AI Atlas
Intermediate· ~2 min read#anomaly-detection#outlier#fraud

Anomaly Detection

Spotting the unusual

Automatically finding rare, unexpected examples in data — the backbone of fraud detection, server monitoring, health anomalies, network intrusion.

ANOMALY DETECTIONnormalanomalyPoints outside the dense region are flagged.
Definition

Anomaly detection focuses on rare, off-pattern items in mostly-normal data. Unlike standard classification, the abnormal class is extremely rare (sometimes <0.1%), labels are unreliable, and you cannot enumerate every kind of anomaly in advance. Specialized approaches are needed.

Three strategy families:

- Statistical: z-scores, modified z-scores, IQR rules. Univariate, simple, explainable. Fails in high dimensions. - Unsupervised ML: Isolation Forest, One-Class SVM, LOF, DBSCAN noise labels. Great for high-dim data, no labels required. - Semi/supervised: if some labels exist, use class weighting, SMOTE, focal loss with gradient boosting. - Deep learning: autoencoder reconstruction error, VAE, GAN-based approaches. Strong for images, audio, sequences.

Crucially: "anomaly" is context-dependent. CPU at 95% is an anomaly for a web server, normal for a Friday-night game server. Without business input there's no threshold.

Analogy

A customs officer at a port. 50,000 containers pass per day; most come from expected shippers carrying expected goods. The officer notices the odd one: a container marked "cotton" weighing twice the norm; a "furniture" shipment from a port no record exists for; a route with three unusual hops. They don't know all the rules ahead of time — they recognize deviations from expectation. Anomaly detection is the math behind that intuition.

Real-world example

A cloud provider monitors 100,000 servers per second: CPU, memory, disk, network, error rate. Which server is about to fail?
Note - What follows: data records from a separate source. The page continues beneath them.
Simulation summary

When Ba3Pd2Sn2 (space group #57) is calculated with r2SCAN, the occupation n_5p per Sn atom is 3.7 and the centre of gravity of the occupied Sn 5p states with respect to the Fermi energy is -1.56 eV.
We ran r²SCAN+rVV10 on BeI4Rb2 (space group #11) and found that its occupation n_4p per Rb atom is 6.0, its band center ε_4p − E_VBM of occupied Rb states is -9.93 eV, its occupation n_5p per I atom is 5.4 and its band center ε_5p − E_VBM of occupied I states is -1.18 eV.
We ran r2SCAN on Ag6Ba14Rh3 (space group #156) and found that its occupation n_5p per Ba atom is 6.0, its centre of gravity of the occupied Ba 5p states with respect to the Fermi energy is -14.36 eV, its occupation n_4d per Rh atom is 9.1, its centre of gravity of the occupied Rh 4d states with respect to the Fermi energy is -2.07 eV, its occupation n_4d per Ag atom is 9.9 and its centre of gravity of the occupied Ag 4d states with respect to the Fermi energy is -5.02 eV.
We ran r2SCAN on CuLa2Pt4Si3 (space group #115) and found that its occupation n_3d per Cu atom is 9.7, its centre of gravity of the occupied Cu 3d states with respect to the Fermi energy is -2.79 eV, its occupation n_3p per Si atom is 2.9 and its centre of gravity of the occupied Si 3p states with respect to the Fermi energy is -3.86 eV.
We ran r2SCAN on LuCr2Si2 (space group I4/mmm) and found that its occupation n_5d per Lu atom is 2.3, its centre of gravity of the occupied Lu 5d states with respect to the Fermi energy is -2.76 eV, its occupation n_4f per Lu atom is 14, its centre of gravity of the occupied Lu 4f states with respect to the Fermi energy is -4.69 eV, its occupation n_3d per Cr atom is 5.1 and its centre of gravity of the occupied Cr 3d states with respect to the Fermi energy is -2.06 eV.
We ran r2SCAN on Ag3La (space group #59) and found that its occupation n_5d per La atom is 2.3, its centre of gravity of the occupied La 5d states with respect to the Fermi energy is -2.11 eV, its occupation n_4f per La atom is 0.1, its centre of gravity of the occupied La 4f states with respect to the Fermi energy is -2.50 eV, its occupation n_4d per Ag atom is 9.8 and its centre of gravity of the occupied Ag 4d states with respect to the Fermi energy is -5.01 eV.
We ran r2SCAN on Bi2O5Rb4 (space group #8) and found that its occupation n_2p per O atom is 5.1 and its band center ε_2p − E_VBM of occupied O states is -1.22 eV.
When CaCuAl (space group Pnma) is calculated with r2SCAN, the occupation n_3d per Cu atom is 9.8, the centre of gravity of the occupied Cu 3d states with respect to the Fermi energy is -3.34 eV, the occupation n_3p per Al atom is 2.9 and the centre of gravity of the occupied Al 3p states with respect to the Fermi energy is -2.33 eV.
We ran r2SCAN on B2EuN2Rh2Y (space group #99) and found that its occupation n_4d per Rh atom is 8.2, its centre of gravity of the occupied Rh 4d states with respect to the Fermi energy is -2.90 eV, its occupation n_2p per B atom is 2.0, its centre of gravity of the occupied B 2p states with respect to the Fermi energy is -4.71 eV, its occupation n_2p per N atom is 4.0 and its centre of gravity of the occupied N 2p states with respect to the Fermi energy is -4.10 eV.
When Ce2GeIr4Si3 (space group #115) is calculated with r2SCAN, the occupation n_4s per Ge atom is 1.3, the centre of gravity of the occupied Ge 4s states with respect to the Fermi energy is -9.53 eV, the occupation n_4p per Ge atom is 2.7, the centre of gravity of the occupied Ge 4p states with respect to the Fermi energy is -4.02 eV, the occupation n_3p per Si atom is 2.7 and the centre of gravity of the occupied Si 3p states with respect to the Fermi energy is -4.11 eV.
When Cl2O4Sr (space group #68) is calculated with r²SCAN+rVV10, the occupation n_3p per Cl atom is 3.5, the band center ε_3p − E_VBM of occupied Cl states is -5.76 eV, the occupation n_2p per O atom is 4.7 and the band center ε_2p − E_VBM of occupied O states is -3.80 eV.
When LaY9Sc2 (space group P4/mmm) is calculated with r2SCAN, the occupation n_3d per Sc atom is 1.6 and the centre of gravity of the occupied Sc 3d states with respect to the Fermi energy is -0.85 eV.
When C14H18BrNO3S (space group P-1) is calculated with r²SCAN+rVV10, the occupation n_2p per N atom is 3.3, the band center ε_2p − E_VBM of occupied N states is -4.36 eV, the occupation n_3p per S atom is 1.6, the band center ε_3p − E_VBM of occupied S states is -7.00 eV, the occupation n_4p per Br atom is 5.1 and the band center ε_4p − E_VBM of occupied Br states is -1.74 eV.
When AgAu7Ga2 (space group #139) is calculated with r2SCAN, the occupation n_4p per Ga atom is 2.5 and the centre of gravity of the occupied Ga 4p states with respect to the Fermi energy is -4.15 eV.
When Sn3Ti2Zr3 (space group #193) is calculated with r2SCAN, the occupation n_4d per Zr atom is 3.1, the centre of gravity of the occupied Zr 4d states with respect to the Fermi energy is -1.74 eV, the occupation n_3d per Ti atom is 2.9, the centre of gravity of the occupied Ti 3d states with respect to the Fermi energy is -1.30 eV, the occupation n_5s per Sn atom is 1.3 and the centre of gravity of the occupied Sn 5s states with respect to the Fermi energy is -8.06 eV.
When Ca8Pd2Ga (space group Cm) is calculated with r2SCAN, the occupation n_4d per Pd atom is 9.7, the centre of gravity of the occupied Pd 4d states with respect to the Fermi energy is -3.01 eV, the occupation n_4s per Ga atom is 1.7, the centre of gravity of the occupied Ga 4s states with respect to the Fermi energy is -5.59 eV, the occupation n_4p per Ga atom is 3.6 and the centre of gravity of the occupied Ga 4p states with respect to the Fermi energy is -1.05 eV.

First attempt: threshold rules (CPU > 90%, errors > 100/h). Result: 5,000 alarms a day, 95% false. Alarm fatigue — everyone ignores them.
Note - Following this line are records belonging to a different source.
{"formula": "Co17Y2H3", "sg": "No. 166", "xc": "r2SCAN meta-GGA", "crystal density [g/cm³]": 8.11}
{"formula": "Ra3InS4Cl", "sg": "I4/mcm", "xc": "r2SCAN+rVV10", "average net Bader charge per Ra atom [e]": 1.55, "average net Bader charge per In atom [e]": 1.30, "average net Bader charge per S atom [e]": -1.27, "average net Bader charge per Cl atom [e]": -0.85}
{"formula": "La(SeO3)F", "sg": "P21/m", "xc": "r2SCAN meta-GGA", "remark": "elastically unstable", "elastic modulus c46 [GPa]": -6.6}
{"formula": "Zn5ZrSc2", "sg": "No. 139", "xc": "r2SCAN meta-GGA", "bare Drude plasma energy [eV]": 2.89, "smallest principal value of unscreened ħω_p [eV]": 2.69, "lowest bulk plasmon energy [eV]": 14.02, "solar absorptance of an opaque sample [%]": 45, "fraction of daylight transmitted by a 10-nm-thick film [%]": 24, "width of the hyperbolic frequency range [eV]": 0.00}
{"formula": "RbAuGeSe3", "sg": "C2/m", "xc": "r2SCAN+rVV10", "formation energy [eV/atom]": -0.61}
{"formula": "NiFe2P2O8", "sg": "No. 4", "xc": "HSE06 hybrid DFT", "largest magnitude of the magnetisation integrated over one Fe-centred atomic sphere [μB]": 3.50, "largest magnitude of the magnetisation integrated over one Ni-centred atomic sphere [μB]": 1.74}
{"formula": "NbTl2Br4F2", "sg": "No. 139", "xc": "r2SCAN+rVV10", "formation energy [eV/atom]": -1.65}
{"formula": "VIrCaO6", "sg": "No. 15", "xc": "r2SCAN meta-GGA", "elastic modulus c46 [GPa]": 20.3}
{"formula": "BiAgCa2Se4", "sg": "No. 10", "xc": "r2SCAN shifted to the HSE06 gap+SOC", "zero-frequency electronic refractive index": 2.99, "electronic contribution to the dielectric constant": 8.93, "refractive index at 589 nm": 3.38, "birefringence in the long-wavelength limit": 0.185, "birefringence value (Δn) at λ = 589 nm": 0.338, "lowest photon energy with direct absorption coefficient α_dir ≥ 1 μm⁻¹ [eV]": 1.19}
{"formula": "NpCa2F8", "sg": "No. 139", "xc": "r2SCAN+U", "Np-projected spin moment magnitude from a calculation with spin-orbit coupling [μB]": 2.53, "net spin moment with SOC [μB per formula unit]": 2.88}
{"formula": "CaInVCl6", "sg": "P312", "xc": "r2SCAN+U+rVV10 shifted to the HSE06 gap", "ordinary-ray index of refraction at a wavelength of 589 nm": 1.87, "refractive index n in the crystallographic c direction at λ = 589 nm": 2.05}
{"formula": "Zn2HgK2Se4", "sg": "No. 12", "xc": "r2SCAN+rVV10", "Zn quadrupolar coupling constant CQ (absolute value) [MHz]": 8.43, "frequency of the uppermost Zn NQR line [MHz]": 2.28}
{"formula": "Mn2Fr3Br8", "sg": "No. 166", "xc": "r2SCAN+U+rVV10", "formation energy [eV/atom]": -1.48}
{"formula": "Y2SmLi3Se6", "sg": "No. 12", "xc": "r2SCAN meta-GGA", "formation energy [eV/atom]": -1.95}
{"formula": "PtIrCo6", "sg": "No. 187", "xc": "r2SCAN meta-GGA", "imaginary part of the dielectric constant due to interband transitions at 0.5 eV": 53, "imaginary part of the dielectric constant due to interband transitions at 0.75 eV": 34, "imaginary part of the dielectric constant due to interband transitions at 1 eV": 31, "imaginary part of the dielectric constant due to interband transitions at 1.25 eV": 39, "imaginary part of the dielectric constant due to interband transitions at 1.5 eV": 45, "imaginary part of the dielectric constant due to interband transitions at 2 eV": 39}
{"formula": "Zr2CoCuZn", "sg": "P21/m", "xc": "r2SCAN meta-GGA", "shear modulus [GPa]": 39.6, "Young modulus [GPa]": 107, "transverse contraction ratio": 0.35, "crystal density [g/cm³]": 7.57, "bulk modulus under hydrostatic loading [GPa]": 115, "universal anisotropy factor AU": 2.2}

Better: an Isolation Forest computes a per-server vector of 8 features; high score if it's far from historical clusters. Add per-server baselines so anomaly = deviation from this server's normal, not absolute. Down to 50 alarms a day, 80% real. Trust restored.

Code examples
Isolation Forest · unsupervisedPython
from sklearn.ensemble import IsolationForest
from sklearn.preprocessing import StandardScaler

X_scaled = StandardScaler().fit_transform(X)

iso = IsolationForest(
    n_estimators=200,
    contamination=0.01,    # ~1% anomalies expected
    random_state=42,
)
iso.fit(X_scaled)

labels = iso.predict(X_scaled)   # -1 anomaly, 1 normal
scores = iso.score_samples(X_scaled)  # lower = more anomalous

worst = scores.argsort()[:100]
Autoencoder · reconstruction errorPython
import torch
import torch.nn as nn

class AE(nn.Module):
    def __init__(self, dim=20, latent=4):
        super().__init__()
        self.enc = nn.Sequential(nn.Linear(dim, 16), nn.ReLU(), nn.Linear(16, latent))
        self.dec = nn.Sequential(nn.Linear(latent, 16), nn.ReLU(), nn.Linear(16, dim))

    def forward(self, x):
        z = self.enc(x)
        return self.dec(z)

# Train on NORMAL data only
# Anomalies → high reconstruction error
model = AE().train()
for x in normal_loader:
    recon = model(x)
    loss = nn.functional.mse_loss(recon, x)
    loss.backward()
    optimizer.step()
    optimizer.zero_grad()

model.eval()
with torch.no_grad():
    errors = ((model(X_test) - X_test) ** 2).mean(dim=1)
    threshold = errors.quantile(0.99)
    anomalies = errors > threshold
When to use
  • Positive class very rare (<1%), supervised models struggle
  • Few or no labels — must learn 'normal' from data
  • Server telemetry, fraud, network traffic, sensor data
  • Need to flag novel anomaly types you haven't seen
When not to use
  • Balanced classes — straight classification is more efficient
  • Definition of 'anomaly' isn't clear — start with business definition
  • Strict explainability and the chosen model is too opaque
Common pitfalls

Threshold without business input

The 99th percentile of scores isn't 'anomalous' — it's a percentile. Without weighing alarm cost vs miss cost, no threshold.

Drift leakage

What's 'normal' in training shifts in production. Holidays, releases, seasonality move the baseline. Retrain regularly.

Single global threshold

100K servers with one threshold is meaningless — each has its own normal. Per-entity baselines + deviation are far more accurate.